*** Opening Passage provided ***

Conventional 3D printers have gantries that manoeuvre either the printheads or the printed object in three orthogonal directions to orient the printer’s nozzle to the next position to deposit material. However, the fastest 3D printers use light to induce the polymerization of an entire layer of a liquid starting material at a time, thereby allowing solid objects to be drawn out from the liquid with rates of 500 millimetres per hour2. If the light flux and polymerization kinetics are tuned properly, the printed object is monolithic — it has none of the artefacts that could be produced by the layer-by-layer printing process. VAM removes the need to draw an object out from the starting material, simplifying the mechanics of the process and allowing even faster fabrication. It also enables the production of higher-quality parts than is possible with other methods, and it removes the need to print support structures for the object that must then be removed after printing.

Previous variants of VAM included two-photon photopolymerization (TPP)3,4 and computed axial lithography (CAL)5,6. In TPP, femtosecond laser pulses (1 femtosecond is 10–15 seconds) are used to polymerize nanoscale building blocks, which can be layered to fabricate microstructures. TPP is slow, with a printing rate of just 1–20 cubic millimetres per hour, and is typically used to make millimetre-scale objects, but it can print features at a resolution of 100 nanometres.

By contrast, CAL moved the abilities of VAM in the other direction by allowing high-speed solidification of centimetre-scale objects. In CAL, images are projected at different angles around a rotating volume of a liquid precursor, using algorithms to control the cumulative light exposure at different voxels (3D pixels). This is done in concert with a system that uses dissolved oxygen to prevent free-radical species from initiating unwanted polymerization, so only the volumes of interest are solidified. CAL can achieve feature sizes of 100 micrometres and fabricate centimetre-scale parts in just seconds, but it requires computer optimization using a feedback system, which adds to the cost of the equipment and the total printing time.

Regehly and colleagues report new chemistry for initiating polymerization in VAM that better controls the volume of liquid in which initiation and polymerization occur. Their technique increases the resolution to up to ten times that of previously reported macroscopic VAM techniques, without sacrificing the printing rate.

The xolography process works as follows. A rectangular sheet of light with a set thickness is shone through a volume of a viscous resin (Fig. 1). The wavelength of the light is chosen to excite molecules known as dual-colour photoinitiators (DCPIs) dissolved in the resin by cleaving a molecular ring in the backbone of the molecule; this reaction occurs only within the sheet of light.

*** Closing Passage provided ***

§ About this task:
Using the passage on 3D printing, please mark each statement yes or no according to whether it agrees with the text, and quote the words that decide it. (a) VAM makes it necessary to print support structures that are removed afterwards. (b) TPP can print features at a resolution of 100 nanometres. (c) In CAL, images are projected around a volume of liquid precursor that stays still.

*** Opening Dataset excerpt ***

real change of electronic state at a given structure shows against its single point, and is then listed as a doubt."}, "known_errors": ["This sort of step missed our check against measurements. Against 5 measured activation energies of hydrides' and HCl's sticking on Si(001) and Ge(001), with zero-point terms added and the lowest of our mechanisms for each, r²SCAN+rVV10 was off by 0.35 eV on average (132% of their mean size), and too low in each. On the same structures the error was 0.32 eV (121%) in HSE06-D3(BJ), 0.25 eV (94%) in rev-vdW-DF2, 0.24 eV (88%) in RPBE. Of 4 differences over 0.3 eV between those cases, r²SCAN+rVV10 had the right sign in 4, and was off by 0.14 eV (30%) on average. An apparent activation energy of sticking is only a rough measure of the saddle's energy from the gas.", "In 94 random steps of this kind, a second search with two to four times the tries found a path more than 0.1 eV lower, or one with no barrier, in 6, where barriers averaged 1.0 eV. Six slower ones hadn't ended, and neither search can find a mechanism that wasn't among its routes.", "On our structures, mostly of non-metals, VASP's single points repeated 133 of r²SCAN+rVV10's barriers to 0.008 eV on average (1% of their mean size), and 159 reaction energies to 0.012 eV (1%). A finer k-mesh moved such values by under 0.01 eV on average (under 1%), and by 0.17 eV at most.", "Energies are electronic ones, extrapolated to no smearing, with no zero-point, thermal or entropy terms and no spin–orbit coupling. They hold for this slab and coverage, and the slab's size wasn't varied for this case."], "reacting_bonds": {"site_and_mechanism": "PH₂ goes to a surface Ge atom and H to the other", "bonds_to_form": ["P145–Ge11", "H146–Ge12"], "bonds_to_break": ["P145–H146"]}, "outcome": "One saddle was found on the path.", "values": [{"quantity": "barrier", "definition": "The energy of the saddle less that of the path's start.", "eV": {"r²SCAN+rVV10": 0.89, "HSE06-D3(BJ)": 1.01, "rev-vdW-DF2": 0.92, "RPBE": 0.91}, "agreement": "The slab's 3 methods with dispersion span 0.12 eV, or 13% of r²SCAN+rVV10's value.", "zero_point_term_to_add_eV": {"r²SCAN+rVV10": -0.11}}, {"quantity": "saddle's energy from the gas", "definition": "The energy of the saddle less that of the reactants apart. It's negative where the saddle lies below the gas's level.", "eV": {"r²SCAN+rVV10": -0.16, "HSE06-D3(BJ)": -0.14, "rev-vdW-DF2": 0.09, "RPBE": 0.52}, "agreement": "The slab's 3 methods with dispersion disagree on the sign, and span 0.25 eV, or 156% of r²SCAN+rVV10's value. RPBE, without dispersion, has the opposite sign to r²SCAN+rVV10.", "zero_point_term_to_add_eV": {"r²SCAN+rVV10": -0.02}}, {"quantity": "reverse barrier", "definition": "The energy of the saddle less that of the path's end.", "eV": {"r²SCAN+rVV10": 1.4, "HSE06-D3(BJ)": 1.47, "rev-vdW-DF2": 1.27, "RPBE": 1.31}, "agreement": "The slab's 3 methods with dispersion span 0.20 eV, or 14% of r²SCAN+rVV10's value.", "zero_point_term_to_add_eV": {"r²SCAN+rVV10": -0.06}}, {"quantity": "adsorption energy", "definition": "The energy of the path's start less that of the reactants apart. It's negative where the gas binds. In that state Ge11–P145 formed already, though none of the step's bonds has parted. Only places near the reacting sites were searched.", "eV": {"r²SCAN+rVV10": -1.05, "HSE06-D3(BJ)": -1.15, "rev-vdW-DF2": -0.83, "RPBE": -0.39}, "agreement": "The slab's 3 methods with dispersion agree on the sign, and span 0.32 eV, or 30% of r²SCAN+rVV10's value. RPBE, without dispersion, has the same sign as r²SCAN+rVV10.", "zero_point_term_to_add_eV": {"r²SCAN+rVV10": 0.08}}, {"quantity": "reaction energy", "definition": "The energy of the path's end less that of the reactants apart. It's negative where the step releases energy. The product is the minimum in which this path ends, and may not be the lowest.", "eV": {"r²SCAN+rVV10": -1.56, "HSE06-D3(BJ)": -1.61, "rev-vdW-DF2": -1.18, "RPBE": -0.8}, "agreement": "The slab's 3 methods with dispersion agree on the sign, and span 0.43 eV, or 28% of r²SCAN+rVV10's value. RPBE, without dispersion, has the same sign as r²SCAN+rVV10.", "zero_point_term_to_add_eV": {"r²SCAN+rVV10": 0.04}}], "rate_constants": {"about": "log₁₀ of rates in s⁻¹ over one saddle at one site, by harmonic transition-state theory. Each takes its method's energies, and r²SCAN+rVV10's quantum vibrations of the atoms that the zero-point terms cover, with those under 50 cm⁻¹ raised to that. The spread is that of the methods with dispersion. It isn't the whole error, since tunnelling, other paths, anharmonic motion and the other atoms' entropy are left out. None is given where a barrier is too low for the theory, or from a molecule that the method binds by under 3kT. They haven't been checked against measurements, and aren't rates of growth or etching.", "tables": [{"of": "From the gas over the saddle. It's for a free site and an ideal gas at 1 Torr, and holds while adsorbed molecules mostly desorb again. None is given where they would mostly fill the site.", "rates": [{"celsius": 300, "log10_per_second": {"r²SCAN+rVV10": 3.4, "HSE06-D3(BJ)": 3.2, "rev-vdW-DF2": 1.2, "RPBE": -2.5}, "spread_in_decades": 2.2}, {"celsius": 400, "log10_per_second": {"r²SCAN+rVV10": 3.2, "HSE06-D3(BJ)": 3.1, "rev-vdW-DF2": 1.3, "RPBE": -1.8}, "spread_in_decades": 1.9}, {"celsius": 500, "log10_per_second": {"r²SCAN+rVV10": 3.1, "HSE06-D3(BJ)": 3.0, "rev-vdW-DF2": 1.5, "RPBE": -1.3}, "spread_in_decades": 1.6}]}, {"of": "From the path's start over the saddle. The molecule can desorb instead, so this doesn't rank gases by how readily they react.", "rates": [{"celsius": 300, "log10_per_second": {"r²SCAN+rVV10": 5.2, "HSE06-D3(BJ)": 4.2, "rev-vdW-DF2": 5.0, "RPBE": 5.1}, "spread_in_decades": 1.0}, {"celsius": 400, "log10_per_second": {"r²SCAN+rVV10": 6.3, "HSE06-D3(BJ)": 5.4, "rev-vdW-DF2": 6.1, "RPBE": 6.2}, "spread_in_decades": 0.9}, {"celsius": 500, "log10_per_second": {"r²SCAN+rVV10": 7.1, "HSE06-D3(BJ)": 6.3, "rev-vdW-DF2": 6.9, "RPBE": 7.0}, "spread_in_decades": 0.8}]}, {"of": "Backwards from the path's end over the saddle.", "rates": [{"celsius": 300, "log10_per_second": {"r²SCAN+rVV10": 0.9, "HSE06-D3(BJ)": 0.2, "rev-vdW-DF2": 2.0, "RPBE": 1.6}, "spread_in_decades": 1.8}, {"celsius": 400, "log10_per_second": {"r²SCAN+rVV10": 2.6, "HSE06-D3(BJ)": 2.1, "rev-vdW-DF2": 3.6, "RPBE": 3.3}, "spread_in_decades": 1.5}, {"celsius": 500, "log10_per_second": {"r²SCAN+rVV10": 4.0, "HSE06-D3(BJ)": 3.5, "rev-vdW-DF2": 4.8, "RPBE": 4.5}, "spread_in_decades": 1.3}]}]}, "states": {"about": "All of these are r²SCAN+rVV10's, unless a key names another method. An atom's number is its place in the cell, and a bonded neighbour is any atom within about 1.3 times the sum of the covalent radii, which at a saddle can be a mere contact. Energies count from the surface before the step, with any arriving gas far away. An imaginary wavenumber is from DFT's curvature along a direction that the optimiser's model gave, so its size is a lower limit. Stiff vibrations are the harmonic ones above 1300 cm⁻¹, of the atoms around the reacting bonds alone. Bader's charges are left out where their basins were doubtful, and on a slab with covalent bonds between like atoms, where their signs can mislead. Löwdin's are on another scale, and are too positive by the electrons that their orbitals miss, as their mean shows. A slab's gap and edges are those of the whole thin slab at its k-points, surface states and underside included, so they aren't the material's own. Those points omit Γ, so they can overstate even the slab's gap, and serve only to compare states. Where a molecule has no bound empty level, its LUMO is a state of its box. The dipole is the whole cell's, and is positive where its positive end is on top.", "in_order": [{"state": "the surface before the step", "is": "a minimum", "bonded_neighbours_Å": {"Ge11": "Ge27 2.43, Ge23 2.43, Ge12 2.52", "Ge12": "Ge24 2.51, Ge28 2.51, Ge11 2.52"}, "loewdin_charges_e": {"Ge11": 0.21, "Ge12": -0.09, "mean of all atoms": 0.03}, "gap_eV": {"r²SCAN+rVV10": 0.79, "HSE06-D3(BJ)": 1.15}, "band_edges_from_the_vacuum_eV": {"r²SCAN+rVV10": {"highest_filled": -5.12, "lowest_empty": -4.32}, "HSE06-D3(BJ)": {"highest_filled": -5.21, "lowest_empty": -4.06}}, "dipole_e_Å": -0.1}, {"state": "the arriving gas", "is": "a molecule of PH₃", "lengths_Å": {"P145–H146": 1.42}, "stiff_vibrations_per_cm": [2395, 2403, 2405], "bonded_neighbours_Å": {"P145": "H146 1.42, H147 1.42, H148 1.42", "H146": "P145 1.42"}, "loewdin_charges_e": {"P145": 0.06, "H146": 0.04, "mean of all atoms": 0.05}, "homo_lumo_gap_eV": {"r²SCAN+rVV10": 6.77, "HSE06-D3(BJ)": 6.92}}, {"state": "the path's start", "is": "a minimum", "energy_eV": -1.05, "lengths_Å": {"P145–Ge11": 2.39, "H146–Ge12": 4.29, "P145–H146": 1.41}, "stiff_vibrations_per_cm": [2372, 2449, 2462], "bonded_neighbours_Å": {"Ge11": "P145 2.39, Ge23 2.46, Ge27 2.46, Ge12 2.58", "Ge12": "Ge28 2.52, Ge24 2.52, Ge11 2.58", "P145": "H146 1.41, H148 1.41, H147 1.41, Ge11 2.39", "H146": "P145 1.41"}, "loewdin_charges_e": {"Ge11": 0.03, "Ge12": -0.12, "P145": 0.45, "H146": 0.07, "mean of all atoms": 0.03}, "gap_eV": {"r²SCAN+rVV10": 0.8, "HSE06-D3(BJ)": 1.16}, "dipole_e_Å": 0.36}, {"state": "the saddle", "is": "a saddle", "energy_eV": -0.16, "lengths_Å": {"P145–Ge11": 2.35, "H146–Ge12": 1.94, "P145–H146": 1.65}, "angles_deg": {"H146–P145–Ge11": 86, "P145–H146–Ge12": 119}, "imaginary_wavenumber_per_cm": 887, "stiff_vibrations_per_cm": [2312, 2439], "bonded_neighbours_Å": {"Ge11": "P145 2.35, Ge23 2.43, Ge27 2.44, Ge12 2.53", "Ge12": "H146 1.94, Ge28 2.47, Ge24 2.47, Ge11 2.53", "P145": "H148 1.41, H147 1.43, H146 1.65, Ge11 2.35", "H146": "P145 1.65, Ge12 1.94"}, "loewdin_charges_e": {"Ge11": 0.03, "Ge12": -0.09, "P145": 0.23, "H146": 0.06, "mean of all atoms": 0.03}, "gap_eV": {"r²SCAN+rVV10": 0.8, "HSE06-D3(BJ)": 1.16}, "dipole_e_Å": 0.19}, {"state": "the path's end", "is": "a minimum", "energy_eV": -1.56, "lengths_Å": {"P145–Ge11": 2.34, "H146–Ge12": 1.54, "P145–H146": 3.9}, "stiff_vibrations_per_cm": [2056, 2346, 2360], "bonded_neighbours_Å": {"Ge11": "P145 2.34, Ge23 2.45, Ge27 2.45, Ge12 2.49", "Ge12": "H146 1.54, Ge28 2.44, Ge24 2.44, Ge11 2.49", "P145": "H148 1.42, H147 1.42, Ge11 2.34", "H146": "Ge12 1.54"}, "loewdin_charges_e": {"Ge11": 0.09, "Ge12": 0.11, "P145": 0.01, "H146": -0.01, "mean of all atoms": 0.03}, "gap_eV": {"r²SCAN+rVV10": 0.8, "HSE06-D3(BJ)": 1.17}, "dipole_e_Å": -0.12}]}, "structures": {"about": "Positions in Å of the reacting groups and the atoms that hold them, with the vacuum along +z. The minima and saddles are r²SCAN+rVV10's.", "the path's start": "Ge11 8.74 7.88 15.20; Ge12 11.22 7.88 15.90; Ge23 7.98 5.78 14.17; Ge24 11.71 6.06 14.22; Ge27 7.98 9.98 14.17; Ge28 11.72 9.70 14.22; P145 7.51 7.88 17.24; H146 7.73 6.82 18.14; H147 6.10 7.84 17.11; H148 7.67 9.00 18.09", "the saddle": "Ge11 8.59 7.87 15.22; Ge12 11.09 7.88 15.62; Ge23 7.96 5.75 14.19; Ge24 11.73 5.99 14.18; Ge27 7.96 10.00 14.21; Ge28 11.75 9.79 14.20; P145 8.69 7.77 17.57; H146 10.31 7.57 17.36; H147 7.61 7.29 18.36; H148 8.71 9.12 17.98", "the path's end": "Ge11 8.51 7.88 15.41; Ge12 11.00 7.88 15.44; Ge23 7.99 5.81 14.20; Ge24 11.73 5.94 14.15; Ge27 7.98 9.95 14.20; Ge28 11.73 9.82 14.16; P145 7.79 7.73 17.63; H146 11.61 7.88 16.85; H147 6.41 7.81 17.27; H148 7.89 9.13 17.85"}, "run_times": ["relaxations with the learned potential PET-MAD and D3(BJ) (144 atoms): 49 s on 8 vCPUs (AMD EPYC).", "r²SCAN+rVV10 relaxation in our DFT code, with the learned potential PET-MAD choosing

*** Closing Dataset excerpt ***

§ Output of the task:
(a) No: "it removes the need to print support structures for the object that must then be removed after printing"
(b) Yes: "it can print features at a resolution of 100 nanometres"
(c) No: "images are projected at different angles around a rotating volume of a liquid precursor"